Substitute teachers are trying to find ways to substitute their incomes after recent cuts being attributed to the Affordable Care Act.
It's been a month since we first told you school districts would limit work days for subs to under 30 hours a week, all because of the health care law.
Jordan Banjo, a sub in Pitt County, says she's now wondering how she will continue to survive and make ends meet without that income.
She worked over 30 hours a week until last month when the district sent a notice to all subs that their hours would be restricted to just 3 days a week--about 21 hours.
Banjo says that was disheartening, "Cause I need the money, need to work, I'm willing and able to work and now they're telling me I can only work for so long."
Pitt County Schools spokesman Brock Letchworth says It's because of the Affordable Health Care Act. He says, "The cost for us to be able to provide health care to everyone would be just over a million dollars, is what I'm told, and that is the lowest cost to this school system."

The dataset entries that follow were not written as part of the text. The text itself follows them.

DFT (r2SCAN) predicts that CaZn2N2 (P-3m1) has a density of 5.39 g/cm3, an energy relative to competing phases of -96 meV per atom and a cohesive energy Ec of 3.47 eV/atom.

DFT (r2SCAN) gives Mn2RuPt (Fm-3m, cubic) a density of 11.90 g/cm3 and a cohesive energy Ec of 4.98 eV/atom.

r²SCAN+rVV10 predicts that Ta2RhIrSn2 (P-4m2, tetragonal) has a density of 12.72 g/cm3, an energy relative to competing phases of -1 meV per atom and a cohesive energy Ec of 6.74 eV/atom.

In the lab, Li3Bi (Fm-3m) shows a density of 5.03 g/cm³ (cubic, X-ray). DFT (r2SCAN) predicts that cubic Li3Bi (Fm-3m) has a density of 5.07 g/cm3, an energy relative to competing phases of 7 meV per atom and a cohesive energy Ec of 2.38 eV/atom.

Experimentally, AgInSnS4 (spinel, Fd-3m) has a density of 4.923 g/cm³ (X-ray density). r²SCAN+rVV10 predicts that AgInSnS4 (Imma, orthorhombic) has a density of 4.99 g/cm3, an energy relative to competing phases of -30 meV per atom and a cohesive energy Ec of 3.66 eV/atom.

DFT (r2SCAN) gives LuPaIr2 (Pmc21, orthorhombic) a density of 16.09 g/cm3, a cohesive energy Ec of 7.22 eV/atom and a N(EF) of 0.665 per eV per atom.

DFT (r2SCAN) gives EuMn2Si2 (I4/mmm, tetragonal) a density of 5.89 g/cm3, an energy relative to competing phases of -61 meV per atom and a cohesive energy Ec of 4.14 eV/atom.

r²SCAN+U predicts that MnB2O4 (I-4) has a density of 3.82 g/cm3.

Measurements on K2SO4 (α) find a density of 2.66 g/cm³ (293 K). DFT (PBE) predicts that K2SO4 (Cmc21, orthorhombic) has a density of 2.31 g/cm3, an energy relative to competing phases of 24 meV per atom and a cohesive energy Ec of 4.31 eV/atom.

DFT (r2SCAN) predicts that Ti3BC (R-3m, rhombohedral) has a density of 4.47 g/cm3, a cohesive energy Ec of 6.31 eV/atom and a N(EF) of 0.68 per eV per atom.

r²SCAN+U+rVV10 predicts that MnTi2I6 (P-31m, trigonal) has a density of 4.90 g/cm3 and an energy relative to competing phases of 0 meV per atom.

r²SCAN+rVV10 gives Mn3Cu4Be2Bi (P4/nmm, tetragonal) a density of 7.80 g/cm3, an energy relative to competing phases of 117 meV per atom, a cohesive energy Ec of 3.70 eV/atom and a N(EF) of 0.44 per eV per atom.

Letchworth says there are 400 subs in the district. "We had about 200 who were averaging more than the 30 hours per week, which the Affordable Care Act deems as full time."
So the solution was to cut their hours.
For Banjo, without the extra income, she's struggling to pay student loans and take care of her dog and cat. She says, "It's very difficult. If I didn't have my parents, I would be in trouble. A lot of trouble."